### What is required
Reproduce the records word for word, from the first line to the line containing "r2SCAN | 7.5 |".

### Recorded data
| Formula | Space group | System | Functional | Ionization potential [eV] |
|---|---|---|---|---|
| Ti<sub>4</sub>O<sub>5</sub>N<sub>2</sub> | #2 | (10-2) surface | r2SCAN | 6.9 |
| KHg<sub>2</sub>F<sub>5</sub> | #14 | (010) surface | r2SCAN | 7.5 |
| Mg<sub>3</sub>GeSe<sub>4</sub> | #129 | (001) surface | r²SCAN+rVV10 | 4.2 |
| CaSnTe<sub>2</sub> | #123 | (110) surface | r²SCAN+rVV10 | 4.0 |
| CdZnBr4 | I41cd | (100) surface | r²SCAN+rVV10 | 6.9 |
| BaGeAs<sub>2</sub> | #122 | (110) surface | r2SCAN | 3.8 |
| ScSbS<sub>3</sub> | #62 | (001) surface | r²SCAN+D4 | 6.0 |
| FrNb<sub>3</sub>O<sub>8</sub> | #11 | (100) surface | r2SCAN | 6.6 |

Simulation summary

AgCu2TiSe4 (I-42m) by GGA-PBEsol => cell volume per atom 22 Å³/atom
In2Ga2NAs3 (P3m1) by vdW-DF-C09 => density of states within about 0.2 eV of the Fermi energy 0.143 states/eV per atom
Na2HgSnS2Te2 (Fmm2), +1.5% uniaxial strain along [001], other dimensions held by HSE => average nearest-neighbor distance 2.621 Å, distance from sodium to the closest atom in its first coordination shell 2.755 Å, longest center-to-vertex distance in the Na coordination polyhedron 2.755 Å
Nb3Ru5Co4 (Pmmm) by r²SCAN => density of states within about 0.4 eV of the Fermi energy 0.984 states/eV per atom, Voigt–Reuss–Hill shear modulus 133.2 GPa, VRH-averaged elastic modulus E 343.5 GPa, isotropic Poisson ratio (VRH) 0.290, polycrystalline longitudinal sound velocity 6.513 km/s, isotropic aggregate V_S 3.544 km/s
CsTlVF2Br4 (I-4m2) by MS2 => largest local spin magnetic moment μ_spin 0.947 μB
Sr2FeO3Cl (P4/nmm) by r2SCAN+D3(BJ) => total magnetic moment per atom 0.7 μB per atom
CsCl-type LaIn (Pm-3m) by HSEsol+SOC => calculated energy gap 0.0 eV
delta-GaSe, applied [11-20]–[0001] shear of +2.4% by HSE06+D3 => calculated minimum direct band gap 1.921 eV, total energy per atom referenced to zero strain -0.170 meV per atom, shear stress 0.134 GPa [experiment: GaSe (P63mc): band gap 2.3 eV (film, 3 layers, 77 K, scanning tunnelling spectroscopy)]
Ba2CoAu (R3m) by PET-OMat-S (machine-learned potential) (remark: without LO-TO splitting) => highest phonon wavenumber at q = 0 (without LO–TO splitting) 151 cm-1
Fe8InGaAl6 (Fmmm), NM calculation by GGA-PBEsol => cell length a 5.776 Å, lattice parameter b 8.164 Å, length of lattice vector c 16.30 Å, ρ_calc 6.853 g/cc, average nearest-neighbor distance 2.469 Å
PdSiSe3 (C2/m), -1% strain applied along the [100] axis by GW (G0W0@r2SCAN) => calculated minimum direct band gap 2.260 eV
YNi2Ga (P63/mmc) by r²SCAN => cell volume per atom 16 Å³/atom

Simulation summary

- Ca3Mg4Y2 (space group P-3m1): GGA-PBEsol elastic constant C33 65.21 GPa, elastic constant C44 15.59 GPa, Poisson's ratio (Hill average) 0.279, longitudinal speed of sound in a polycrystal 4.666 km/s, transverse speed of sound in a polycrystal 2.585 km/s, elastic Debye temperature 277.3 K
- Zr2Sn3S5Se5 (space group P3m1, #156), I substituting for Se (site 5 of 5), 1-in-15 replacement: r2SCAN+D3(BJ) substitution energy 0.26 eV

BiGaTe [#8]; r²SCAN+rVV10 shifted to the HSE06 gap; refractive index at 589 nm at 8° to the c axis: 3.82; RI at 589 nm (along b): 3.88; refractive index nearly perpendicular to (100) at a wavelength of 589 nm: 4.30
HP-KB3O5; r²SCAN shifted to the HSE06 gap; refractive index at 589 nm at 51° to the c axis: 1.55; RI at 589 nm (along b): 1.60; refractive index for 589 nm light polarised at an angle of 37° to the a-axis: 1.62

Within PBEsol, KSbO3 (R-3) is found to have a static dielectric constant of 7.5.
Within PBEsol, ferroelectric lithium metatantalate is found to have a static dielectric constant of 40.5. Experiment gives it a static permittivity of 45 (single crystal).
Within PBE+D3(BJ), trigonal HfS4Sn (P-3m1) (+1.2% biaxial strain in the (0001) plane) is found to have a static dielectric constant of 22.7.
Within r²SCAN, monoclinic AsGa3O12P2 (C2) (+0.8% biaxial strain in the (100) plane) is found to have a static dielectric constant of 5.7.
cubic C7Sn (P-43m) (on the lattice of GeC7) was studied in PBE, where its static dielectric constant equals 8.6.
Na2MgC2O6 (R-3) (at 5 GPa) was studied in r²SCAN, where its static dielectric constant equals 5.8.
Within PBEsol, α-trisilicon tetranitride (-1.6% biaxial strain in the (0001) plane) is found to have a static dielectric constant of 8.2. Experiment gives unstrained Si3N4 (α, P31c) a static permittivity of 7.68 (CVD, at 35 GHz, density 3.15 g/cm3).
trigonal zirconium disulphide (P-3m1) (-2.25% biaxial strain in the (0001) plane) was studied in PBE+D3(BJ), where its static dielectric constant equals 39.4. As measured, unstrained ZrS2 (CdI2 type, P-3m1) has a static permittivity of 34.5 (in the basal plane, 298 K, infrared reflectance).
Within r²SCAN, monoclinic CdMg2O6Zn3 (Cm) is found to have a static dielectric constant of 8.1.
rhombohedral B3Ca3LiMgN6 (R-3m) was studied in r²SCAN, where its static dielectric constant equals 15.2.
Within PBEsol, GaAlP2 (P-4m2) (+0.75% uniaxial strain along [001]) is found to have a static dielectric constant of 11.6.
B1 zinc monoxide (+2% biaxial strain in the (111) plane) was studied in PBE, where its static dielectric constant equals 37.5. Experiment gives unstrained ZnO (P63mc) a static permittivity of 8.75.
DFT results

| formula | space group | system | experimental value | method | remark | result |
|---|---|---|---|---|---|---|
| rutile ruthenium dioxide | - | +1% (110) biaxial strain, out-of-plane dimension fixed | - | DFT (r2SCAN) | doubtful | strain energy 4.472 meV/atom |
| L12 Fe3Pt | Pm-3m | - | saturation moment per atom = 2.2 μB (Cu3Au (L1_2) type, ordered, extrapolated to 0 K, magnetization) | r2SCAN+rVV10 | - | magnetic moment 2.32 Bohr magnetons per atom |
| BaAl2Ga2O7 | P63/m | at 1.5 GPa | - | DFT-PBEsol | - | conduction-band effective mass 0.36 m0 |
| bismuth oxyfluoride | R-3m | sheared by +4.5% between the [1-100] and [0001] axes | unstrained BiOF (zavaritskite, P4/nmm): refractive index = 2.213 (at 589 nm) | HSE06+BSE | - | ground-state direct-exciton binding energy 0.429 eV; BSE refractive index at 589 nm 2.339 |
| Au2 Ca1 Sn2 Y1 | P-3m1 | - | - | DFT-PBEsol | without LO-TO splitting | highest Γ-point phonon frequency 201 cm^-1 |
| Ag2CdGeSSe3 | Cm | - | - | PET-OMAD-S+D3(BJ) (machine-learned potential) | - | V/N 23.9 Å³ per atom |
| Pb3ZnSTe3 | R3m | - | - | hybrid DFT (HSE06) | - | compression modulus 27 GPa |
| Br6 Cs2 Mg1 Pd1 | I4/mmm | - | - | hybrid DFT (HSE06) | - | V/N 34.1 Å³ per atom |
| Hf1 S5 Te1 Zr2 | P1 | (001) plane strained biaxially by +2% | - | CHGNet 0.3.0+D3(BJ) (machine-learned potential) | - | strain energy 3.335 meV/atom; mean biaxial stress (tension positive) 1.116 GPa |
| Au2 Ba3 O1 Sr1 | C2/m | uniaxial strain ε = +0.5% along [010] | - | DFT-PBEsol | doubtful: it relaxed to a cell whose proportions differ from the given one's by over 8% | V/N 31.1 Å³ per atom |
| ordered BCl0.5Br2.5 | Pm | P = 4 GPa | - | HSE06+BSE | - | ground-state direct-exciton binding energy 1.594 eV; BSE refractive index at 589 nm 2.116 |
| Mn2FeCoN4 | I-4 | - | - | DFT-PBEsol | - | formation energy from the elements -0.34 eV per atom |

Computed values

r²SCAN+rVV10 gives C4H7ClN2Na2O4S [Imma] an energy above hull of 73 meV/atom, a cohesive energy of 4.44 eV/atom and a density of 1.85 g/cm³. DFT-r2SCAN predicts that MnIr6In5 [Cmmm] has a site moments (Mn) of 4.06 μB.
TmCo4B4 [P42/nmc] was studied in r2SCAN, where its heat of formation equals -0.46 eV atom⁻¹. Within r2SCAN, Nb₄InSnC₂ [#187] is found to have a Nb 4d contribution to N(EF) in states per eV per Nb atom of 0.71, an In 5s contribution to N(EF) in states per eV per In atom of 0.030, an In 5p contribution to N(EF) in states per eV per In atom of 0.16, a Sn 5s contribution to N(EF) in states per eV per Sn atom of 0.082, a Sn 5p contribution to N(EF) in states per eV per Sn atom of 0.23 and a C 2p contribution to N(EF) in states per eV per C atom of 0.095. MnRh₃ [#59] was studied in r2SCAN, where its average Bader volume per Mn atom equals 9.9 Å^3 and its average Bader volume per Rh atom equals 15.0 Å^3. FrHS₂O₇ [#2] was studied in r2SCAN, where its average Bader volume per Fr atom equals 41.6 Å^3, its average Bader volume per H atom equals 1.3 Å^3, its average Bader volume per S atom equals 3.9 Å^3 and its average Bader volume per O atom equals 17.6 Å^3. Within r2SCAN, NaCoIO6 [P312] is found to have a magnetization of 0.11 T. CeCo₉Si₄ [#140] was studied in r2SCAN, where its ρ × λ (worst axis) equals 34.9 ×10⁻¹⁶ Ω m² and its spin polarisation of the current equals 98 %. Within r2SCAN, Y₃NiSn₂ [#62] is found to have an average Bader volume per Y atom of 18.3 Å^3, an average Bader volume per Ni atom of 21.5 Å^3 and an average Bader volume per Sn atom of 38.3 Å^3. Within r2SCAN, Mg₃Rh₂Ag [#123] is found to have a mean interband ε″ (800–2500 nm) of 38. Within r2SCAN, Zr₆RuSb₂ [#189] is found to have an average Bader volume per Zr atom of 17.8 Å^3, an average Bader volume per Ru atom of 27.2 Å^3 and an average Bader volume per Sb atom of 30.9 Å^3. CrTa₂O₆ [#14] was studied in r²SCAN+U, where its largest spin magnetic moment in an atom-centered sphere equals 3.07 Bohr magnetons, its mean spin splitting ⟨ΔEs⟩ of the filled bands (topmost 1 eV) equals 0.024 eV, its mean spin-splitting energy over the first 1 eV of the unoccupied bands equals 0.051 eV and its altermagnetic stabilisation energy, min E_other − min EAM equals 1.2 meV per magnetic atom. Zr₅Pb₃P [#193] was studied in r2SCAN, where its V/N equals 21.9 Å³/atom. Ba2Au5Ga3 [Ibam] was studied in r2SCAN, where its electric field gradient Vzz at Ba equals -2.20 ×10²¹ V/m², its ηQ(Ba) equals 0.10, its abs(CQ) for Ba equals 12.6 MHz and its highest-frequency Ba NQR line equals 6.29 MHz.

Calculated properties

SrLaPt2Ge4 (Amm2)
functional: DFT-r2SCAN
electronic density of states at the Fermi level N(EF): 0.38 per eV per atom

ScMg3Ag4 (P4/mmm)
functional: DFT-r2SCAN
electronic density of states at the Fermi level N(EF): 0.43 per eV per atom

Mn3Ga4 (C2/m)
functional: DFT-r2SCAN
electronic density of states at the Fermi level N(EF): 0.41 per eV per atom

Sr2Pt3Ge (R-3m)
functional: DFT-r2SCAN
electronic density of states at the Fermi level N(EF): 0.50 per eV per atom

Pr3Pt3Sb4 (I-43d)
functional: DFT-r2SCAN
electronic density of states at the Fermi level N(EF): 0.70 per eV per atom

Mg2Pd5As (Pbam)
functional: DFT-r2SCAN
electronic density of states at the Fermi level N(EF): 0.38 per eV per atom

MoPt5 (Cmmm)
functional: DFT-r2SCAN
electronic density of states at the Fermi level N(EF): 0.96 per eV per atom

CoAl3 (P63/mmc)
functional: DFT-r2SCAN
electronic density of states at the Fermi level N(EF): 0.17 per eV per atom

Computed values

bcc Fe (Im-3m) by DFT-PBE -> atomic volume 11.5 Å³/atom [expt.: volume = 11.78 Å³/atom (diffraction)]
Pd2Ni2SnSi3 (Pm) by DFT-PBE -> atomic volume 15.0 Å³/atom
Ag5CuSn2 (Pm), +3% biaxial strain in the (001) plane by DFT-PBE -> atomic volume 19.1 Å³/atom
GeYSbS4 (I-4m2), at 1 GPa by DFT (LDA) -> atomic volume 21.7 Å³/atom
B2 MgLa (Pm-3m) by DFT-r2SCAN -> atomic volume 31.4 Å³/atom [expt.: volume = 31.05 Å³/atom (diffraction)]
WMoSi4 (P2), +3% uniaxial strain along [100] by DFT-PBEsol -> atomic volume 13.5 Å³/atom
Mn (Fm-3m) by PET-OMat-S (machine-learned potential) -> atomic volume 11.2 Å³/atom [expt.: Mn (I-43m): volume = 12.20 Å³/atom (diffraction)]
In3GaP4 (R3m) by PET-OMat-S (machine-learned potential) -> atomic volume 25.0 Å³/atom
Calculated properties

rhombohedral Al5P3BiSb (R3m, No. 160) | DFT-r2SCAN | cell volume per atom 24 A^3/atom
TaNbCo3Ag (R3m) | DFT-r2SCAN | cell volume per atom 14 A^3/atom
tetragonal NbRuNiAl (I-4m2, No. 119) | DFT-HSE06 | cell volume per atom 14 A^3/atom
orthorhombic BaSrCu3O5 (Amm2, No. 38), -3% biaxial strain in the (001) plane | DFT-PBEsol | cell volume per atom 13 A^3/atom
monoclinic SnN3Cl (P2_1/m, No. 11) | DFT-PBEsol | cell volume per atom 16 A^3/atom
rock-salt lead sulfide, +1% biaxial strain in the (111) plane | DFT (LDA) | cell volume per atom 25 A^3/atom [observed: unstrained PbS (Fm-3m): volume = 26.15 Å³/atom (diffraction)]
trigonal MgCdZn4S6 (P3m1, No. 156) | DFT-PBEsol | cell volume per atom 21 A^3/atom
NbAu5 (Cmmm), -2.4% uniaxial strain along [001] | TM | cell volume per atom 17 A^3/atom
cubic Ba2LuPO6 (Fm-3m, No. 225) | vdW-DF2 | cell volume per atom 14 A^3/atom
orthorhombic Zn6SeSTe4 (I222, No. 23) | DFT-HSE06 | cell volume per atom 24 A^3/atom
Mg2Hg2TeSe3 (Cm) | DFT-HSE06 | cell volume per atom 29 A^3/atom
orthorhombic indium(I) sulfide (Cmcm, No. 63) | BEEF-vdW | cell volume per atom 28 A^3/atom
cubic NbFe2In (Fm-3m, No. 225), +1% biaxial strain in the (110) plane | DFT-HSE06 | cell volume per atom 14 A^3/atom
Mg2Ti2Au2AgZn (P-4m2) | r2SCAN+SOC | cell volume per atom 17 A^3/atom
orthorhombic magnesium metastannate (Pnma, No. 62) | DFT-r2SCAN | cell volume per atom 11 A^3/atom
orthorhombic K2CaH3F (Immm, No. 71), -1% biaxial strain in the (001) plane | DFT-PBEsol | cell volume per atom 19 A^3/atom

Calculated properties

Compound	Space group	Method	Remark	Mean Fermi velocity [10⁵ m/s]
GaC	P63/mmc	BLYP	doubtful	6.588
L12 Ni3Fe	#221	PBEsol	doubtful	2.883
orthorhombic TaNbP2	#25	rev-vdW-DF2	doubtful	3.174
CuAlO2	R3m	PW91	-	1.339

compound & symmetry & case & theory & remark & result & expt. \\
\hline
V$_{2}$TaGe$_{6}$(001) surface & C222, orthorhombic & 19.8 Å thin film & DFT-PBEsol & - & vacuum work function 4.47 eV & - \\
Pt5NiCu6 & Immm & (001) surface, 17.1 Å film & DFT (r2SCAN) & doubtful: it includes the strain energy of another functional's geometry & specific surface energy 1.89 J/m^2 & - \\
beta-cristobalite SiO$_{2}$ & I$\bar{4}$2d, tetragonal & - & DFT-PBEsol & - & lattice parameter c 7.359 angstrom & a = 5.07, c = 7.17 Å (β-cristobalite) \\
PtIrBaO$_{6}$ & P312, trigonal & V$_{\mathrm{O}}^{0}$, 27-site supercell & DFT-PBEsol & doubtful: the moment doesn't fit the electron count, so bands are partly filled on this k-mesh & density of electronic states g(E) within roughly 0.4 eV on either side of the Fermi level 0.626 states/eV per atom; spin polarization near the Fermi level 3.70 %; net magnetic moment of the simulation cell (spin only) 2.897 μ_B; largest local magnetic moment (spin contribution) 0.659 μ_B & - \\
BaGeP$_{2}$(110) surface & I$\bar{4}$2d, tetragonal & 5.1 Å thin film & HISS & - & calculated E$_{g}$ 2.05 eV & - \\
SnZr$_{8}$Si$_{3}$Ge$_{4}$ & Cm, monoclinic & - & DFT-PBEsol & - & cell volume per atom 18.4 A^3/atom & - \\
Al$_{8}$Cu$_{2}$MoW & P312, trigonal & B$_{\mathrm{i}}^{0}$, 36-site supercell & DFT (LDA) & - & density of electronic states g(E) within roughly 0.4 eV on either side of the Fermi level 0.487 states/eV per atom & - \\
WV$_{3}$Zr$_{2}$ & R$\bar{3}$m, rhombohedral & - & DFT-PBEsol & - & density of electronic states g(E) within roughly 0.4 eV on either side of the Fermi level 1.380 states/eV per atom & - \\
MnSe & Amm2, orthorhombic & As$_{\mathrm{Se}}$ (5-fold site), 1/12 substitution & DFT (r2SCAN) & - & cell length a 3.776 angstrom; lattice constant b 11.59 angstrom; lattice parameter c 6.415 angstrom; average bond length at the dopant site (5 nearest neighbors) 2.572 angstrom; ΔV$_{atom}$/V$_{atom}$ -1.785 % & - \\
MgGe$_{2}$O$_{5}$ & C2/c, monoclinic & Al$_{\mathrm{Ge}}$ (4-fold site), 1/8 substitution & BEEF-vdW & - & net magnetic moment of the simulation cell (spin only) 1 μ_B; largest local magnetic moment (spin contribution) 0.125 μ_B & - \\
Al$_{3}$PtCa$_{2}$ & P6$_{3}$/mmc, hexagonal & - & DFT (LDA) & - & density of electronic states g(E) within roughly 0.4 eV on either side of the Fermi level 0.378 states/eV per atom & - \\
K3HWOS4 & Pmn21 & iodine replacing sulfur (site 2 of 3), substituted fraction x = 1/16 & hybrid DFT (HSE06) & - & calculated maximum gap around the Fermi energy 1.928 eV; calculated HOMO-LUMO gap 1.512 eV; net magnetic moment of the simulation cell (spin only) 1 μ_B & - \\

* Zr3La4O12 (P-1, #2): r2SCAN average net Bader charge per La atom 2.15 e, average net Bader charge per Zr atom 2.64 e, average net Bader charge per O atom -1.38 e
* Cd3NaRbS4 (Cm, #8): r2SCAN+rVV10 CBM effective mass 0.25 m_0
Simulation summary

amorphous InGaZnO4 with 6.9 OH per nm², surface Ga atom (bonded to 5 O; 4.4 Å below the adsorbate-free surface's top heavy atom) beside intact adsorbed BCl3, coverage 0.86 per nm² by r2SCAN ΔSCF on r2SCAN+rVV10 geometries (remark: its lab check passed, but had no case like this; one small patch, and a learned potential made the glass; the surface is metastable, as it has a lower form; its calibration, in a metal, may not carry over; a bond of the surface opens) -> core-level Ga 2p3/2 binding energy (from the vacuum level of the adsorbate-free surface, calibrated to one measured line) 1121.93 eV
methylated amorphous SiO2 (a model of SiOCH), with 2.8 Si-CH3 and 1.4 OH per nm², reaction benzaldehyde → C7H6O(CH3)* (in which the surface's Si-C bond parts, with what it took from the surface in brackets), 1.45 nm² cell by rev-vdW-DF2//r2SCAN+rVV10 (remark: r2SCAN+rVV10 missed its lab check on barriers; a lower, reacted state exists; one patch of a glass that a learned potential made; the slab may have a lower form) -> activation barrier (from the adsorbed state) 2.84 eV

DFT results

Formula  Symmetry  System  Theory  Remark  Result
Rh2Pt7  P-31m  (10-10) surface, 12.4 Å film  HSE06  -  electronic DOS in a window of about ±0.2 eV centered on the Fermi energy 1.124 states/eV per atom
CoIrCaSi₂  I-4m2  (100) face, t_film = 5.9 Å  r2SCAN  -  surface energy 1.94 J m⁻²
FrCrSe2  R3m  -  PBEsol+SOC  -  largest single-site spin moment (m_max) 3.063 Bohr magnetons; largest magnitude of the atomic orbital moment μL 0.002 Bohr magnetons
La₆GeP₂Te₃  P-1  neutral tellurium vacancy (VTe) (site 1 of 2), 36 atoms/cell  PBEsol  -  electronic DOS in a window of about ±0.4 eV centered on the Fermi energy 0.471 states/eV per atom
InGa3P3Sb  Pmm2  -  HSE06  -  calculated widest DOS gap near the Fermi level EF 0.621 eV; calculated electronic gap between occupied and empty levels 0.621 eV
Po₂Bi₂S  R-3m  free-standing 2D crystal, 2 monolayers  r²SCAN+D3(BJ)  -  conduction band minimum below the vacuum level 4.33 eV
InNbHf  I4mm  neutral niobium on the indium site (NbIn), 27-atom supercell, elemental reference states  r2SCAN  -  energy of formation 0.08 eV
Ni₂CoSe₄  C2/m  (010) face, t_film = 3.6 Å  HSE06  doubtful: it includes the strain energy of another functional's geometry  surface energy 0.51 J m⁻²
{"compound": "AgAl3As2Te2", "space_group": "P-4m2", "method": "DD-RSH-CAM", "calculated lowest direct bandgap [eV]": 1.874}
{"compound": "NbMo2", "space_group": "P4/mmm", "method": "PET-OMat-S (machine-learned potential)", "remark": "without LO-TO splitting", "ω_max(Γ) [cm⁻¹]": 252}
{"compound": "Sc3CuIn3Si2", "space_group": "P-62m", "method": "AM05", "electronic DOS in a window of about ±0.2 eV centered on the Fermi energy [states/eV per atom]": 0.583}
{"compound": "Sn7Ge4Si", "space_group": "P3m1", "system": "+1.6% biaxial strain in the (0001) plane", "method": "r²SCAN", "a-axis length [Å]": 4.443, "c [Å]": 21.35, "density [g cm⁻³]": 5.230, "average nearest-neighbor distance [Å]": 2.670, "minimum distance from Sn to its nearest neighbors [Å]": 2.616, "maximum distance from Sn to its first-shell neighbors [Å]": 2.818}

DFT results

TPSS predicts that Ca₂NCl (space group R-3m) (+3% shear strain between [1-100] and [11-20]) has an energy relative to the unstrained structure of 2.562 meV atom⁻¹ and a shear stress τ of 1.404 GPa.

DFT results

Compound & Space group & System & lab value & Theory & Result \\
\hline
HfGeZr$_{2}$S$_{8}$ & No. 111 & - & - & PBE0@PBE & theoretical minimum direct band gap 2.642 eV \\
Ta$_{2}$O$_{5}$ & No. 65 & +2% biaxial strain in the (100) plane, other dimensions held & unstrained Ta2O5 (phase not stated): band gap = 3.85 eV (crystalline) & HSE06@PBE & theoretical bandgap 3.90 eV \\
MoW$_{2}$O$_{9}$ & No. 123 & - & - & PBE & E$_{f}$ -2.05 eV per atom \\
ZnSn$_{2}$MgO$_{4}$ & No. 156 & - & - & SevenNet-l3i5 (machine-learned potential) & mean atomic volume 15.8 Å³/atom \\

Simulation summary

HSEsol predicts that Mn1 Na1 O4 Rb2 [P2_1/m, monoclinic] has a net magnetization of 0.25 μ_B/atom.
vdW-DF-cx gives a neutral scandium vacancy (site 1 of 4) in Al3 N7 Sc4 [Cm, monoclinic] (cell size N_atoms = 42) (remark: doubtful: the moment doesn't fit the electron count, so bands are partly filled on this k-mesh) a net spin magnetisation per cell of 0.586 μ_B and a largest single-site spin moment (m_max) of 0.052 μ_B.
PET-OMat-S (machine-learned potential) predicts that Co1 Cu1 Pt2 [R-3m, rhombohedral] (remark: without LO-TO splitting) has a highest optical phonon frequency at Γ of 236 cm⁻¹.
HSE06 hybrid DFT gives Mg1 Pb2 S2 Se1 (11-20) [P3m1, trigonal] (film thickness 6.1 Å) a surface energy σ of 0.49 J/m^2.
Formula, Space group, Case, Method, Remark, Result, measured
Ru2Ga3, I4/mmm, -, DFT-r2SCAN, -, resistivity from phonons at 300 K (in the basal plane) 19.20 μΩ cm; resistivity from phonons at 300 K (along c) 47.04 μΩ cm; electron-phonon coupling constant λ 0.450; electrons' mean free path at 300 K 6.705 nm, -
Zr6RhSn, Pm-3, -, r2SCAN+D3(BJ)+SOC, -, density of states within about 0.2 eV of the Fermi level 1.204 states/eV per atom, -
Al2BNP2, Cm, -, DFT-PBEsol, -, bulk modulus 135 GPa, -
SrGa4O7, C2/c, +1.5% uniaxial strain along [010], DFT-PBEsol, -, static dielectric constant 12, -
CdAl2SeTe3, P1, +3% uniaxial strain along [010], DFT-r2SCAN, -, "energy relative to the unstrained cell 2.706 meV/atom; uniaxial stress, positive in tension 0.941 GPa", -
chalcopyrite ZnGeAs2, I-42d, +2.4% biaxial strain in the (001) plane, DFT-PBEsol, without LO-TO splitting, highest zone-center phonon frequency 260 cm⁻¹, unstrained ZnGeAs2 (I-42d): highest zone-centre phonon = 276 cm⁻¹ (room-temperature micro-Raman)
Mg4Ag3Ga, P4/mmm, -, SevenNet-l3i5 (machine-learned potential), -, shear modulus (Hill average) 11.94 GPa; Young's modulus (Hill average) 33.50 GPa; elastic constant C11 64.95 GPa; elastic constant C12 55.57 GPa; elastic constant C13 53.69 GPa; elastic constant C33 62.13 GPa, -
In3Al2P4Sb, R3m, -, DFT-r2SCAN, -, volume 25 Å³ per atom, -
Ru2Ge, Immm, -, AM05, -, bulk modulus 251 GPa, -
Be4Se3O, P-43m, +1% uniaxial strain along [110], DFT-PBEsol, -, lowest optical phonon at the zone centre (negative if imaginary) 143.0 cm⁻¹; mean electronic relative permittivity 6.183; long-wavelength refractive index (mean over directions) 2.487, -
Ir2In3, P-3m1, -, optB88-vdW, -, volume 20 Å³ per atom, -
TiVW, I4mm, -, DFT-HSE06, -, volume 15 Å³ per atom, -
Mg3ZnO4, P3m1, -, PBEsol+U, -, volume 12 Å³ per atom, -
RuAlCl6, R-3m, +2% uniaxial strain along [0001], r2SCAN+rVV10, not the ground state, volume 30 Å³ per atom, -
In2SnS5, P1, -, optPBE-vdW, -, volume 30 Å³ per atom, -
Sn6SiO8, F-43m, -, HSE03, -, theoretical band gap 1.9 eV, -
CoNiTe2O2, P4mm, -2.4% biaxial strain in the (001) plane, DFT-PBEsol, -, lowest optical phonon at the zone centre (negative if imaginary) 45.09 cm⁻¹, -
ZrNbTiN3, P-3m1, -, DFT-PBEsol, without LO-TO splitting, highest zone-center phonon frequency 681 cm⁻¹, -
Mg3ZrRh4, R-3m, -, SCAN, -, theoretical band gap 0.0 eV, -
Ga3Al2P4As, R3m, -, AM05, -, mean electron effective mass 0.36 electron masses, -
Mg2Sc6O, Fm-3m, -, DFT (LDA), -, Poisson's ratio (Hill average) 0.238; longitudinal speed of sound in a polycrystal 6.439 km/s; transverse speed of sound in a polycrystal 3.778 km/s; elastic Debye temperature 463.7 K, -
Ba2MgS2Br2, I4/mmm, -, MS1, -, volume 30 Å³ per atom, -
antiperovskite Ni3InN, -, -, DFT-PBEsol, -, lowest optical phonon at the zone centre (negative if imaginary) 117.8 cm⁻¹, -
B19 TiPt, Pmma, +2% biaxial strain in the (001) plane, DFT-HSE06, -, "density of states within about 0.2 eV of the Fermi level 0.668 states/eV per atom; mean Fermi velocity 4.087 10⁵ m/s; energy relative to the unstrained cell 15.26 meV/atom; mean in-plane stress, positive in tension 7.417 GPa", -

### Reply to the task
| Formula | Space group | System | Functional | Ionization potential [eV] |
|---|---|---|---|---|
| Ti<sub>4</sub>O<sub>5</sub>N<sub>2</sub> | #2 | (10-2) surface | r2SCAN | 6.9 |
| KHg<sub>2</sub>F<sub>5</sub> | #14 | (010) surface | r2SCAN | 7.5 |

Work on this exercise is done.